* _QUOTED PASSAGE_:
--*--

It was the first road game of the season for Providence (4-1-1) and its first Hockey East matchup. BU improved to 4-3-0 overall and 2-0-0 in the league.

Danny O’Regan, who tied the score at 3-3, lifted the Terriers to victory. At 5:38 of the third, O’Regan snapped a loose puck into the net off a scramble in front for his second goal of the evening.

In the first 20 minutes, it was virtually all Providence, which took advantage of myriad BU defensive mistakes.

The Friars parlayed 19 shots on goal into a 3-0 lead heading into the first intermission.

The first came shorthanded. With Shane Luke off for interference, Ross Mauermann dished a pass into the slot for defenseman Steven Shamanski. Shamanski’s shot through a screen beat goaltender Matt O’Connor (34 saves) at 9:29.

Mauermann put his team up, 2-0, at 12:43, beating O’Connor on a one-timer from the slot.

The tally was set up by Paul de Jersey, who found Mauermann with a pass from deep in the left circle.

Brandon Tanev cashed in on a turnover by Terriers defenseman Garrett Noonan at the BU blue line. Tanev charged into the zone and beat O’Connor on a backhander at 16:34.

BU outshot the Friars, 8-7, in the middle period and fought its way back to tie the score in the process.

At 6:07, the Terriers started the rally when Sam Kurker jumped on a loose puck and jammed in a shot from the edge of the crease.

The second score came during a power play.

With Kevin Hart in the box for tripping, Matt Lane roofed a shot from the right side of the cage at 8:58 to close the gap to a goal.

The Terriers’ third strike came with 1:32 remaining in the period. During a give-and-go, Robbie Baillargeon sailed a pass to O’Regan in the slot and he directed it past netminder Jon Gillies (21 saves).

--*--

* _INSTRUCTIONS TO FOLLOW_:
Decide whether each of these statements agrees with the hockey report above, answering yes or no and quoting the words of the report that decide it: (a) Providence had already played a road game earlier in the season. (b) Matt Lane scored while Kevin Hart was in the box for tripping. (c) The Friars had more shots than BU in the middle period.

* _GIVEN RECORDS_:

--*--

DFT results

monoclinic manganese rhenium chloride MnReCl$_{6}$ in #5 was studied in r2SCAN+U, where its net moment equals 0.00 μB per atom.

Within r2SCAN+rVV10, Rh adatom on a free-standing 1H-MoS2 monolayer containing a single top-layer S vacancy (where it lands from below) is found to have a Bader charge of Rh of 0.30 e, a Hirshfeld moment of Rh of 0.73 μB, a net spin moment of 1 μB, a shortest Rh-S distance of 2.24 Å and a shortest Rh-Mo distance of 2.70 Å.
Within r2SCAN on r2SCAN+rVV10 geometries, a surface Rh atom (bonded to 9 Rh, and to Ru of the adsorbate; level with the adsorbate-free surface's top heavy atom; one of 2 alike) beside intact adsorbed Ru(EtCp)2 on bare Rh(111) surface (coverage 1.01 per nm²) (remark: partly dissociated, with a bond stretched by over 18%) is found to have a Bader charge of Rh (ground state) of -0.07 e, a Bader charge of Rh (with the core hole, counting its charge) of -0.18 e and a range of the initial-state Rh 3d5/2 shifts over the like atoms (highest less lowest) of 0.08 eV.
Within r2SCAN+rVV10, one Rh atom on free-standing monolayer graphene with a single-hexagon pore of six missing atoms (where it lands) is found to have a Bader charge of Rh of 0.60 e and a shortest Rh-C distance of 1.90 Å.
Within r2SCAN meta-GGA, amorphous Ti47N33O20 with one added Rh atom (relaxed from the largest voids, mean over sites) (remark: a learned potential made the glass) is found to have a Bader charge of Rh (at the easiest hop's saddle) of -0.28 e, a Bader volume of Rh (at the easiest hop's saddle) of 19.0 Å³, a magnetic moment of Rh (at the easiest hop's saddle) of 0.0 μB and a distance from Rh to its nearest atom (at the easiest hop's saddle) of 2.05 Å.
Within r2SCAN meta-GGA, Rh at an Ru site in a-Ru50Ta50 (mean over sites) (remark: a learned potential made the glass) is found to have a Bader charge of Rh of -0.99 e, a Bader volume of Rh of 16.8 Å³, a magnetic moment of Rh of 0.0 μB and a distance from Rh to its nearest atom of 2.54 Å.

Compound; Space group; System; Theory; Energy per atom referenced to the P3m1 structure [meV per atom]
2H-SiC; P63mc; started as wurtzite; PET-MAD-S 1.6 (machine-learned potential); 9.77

--*--

* _ANSWER SECTION_:
(a) No: "It was the first road game of the season for Providence"
(b) Yes: "With Kevin Hart in the box for tripping, Matt Lane roofed a shot from the right side of the cage at 8:58 to close the gap to a goal."
(c) No: "BU outshot the Friars, 8-7, in the middle period"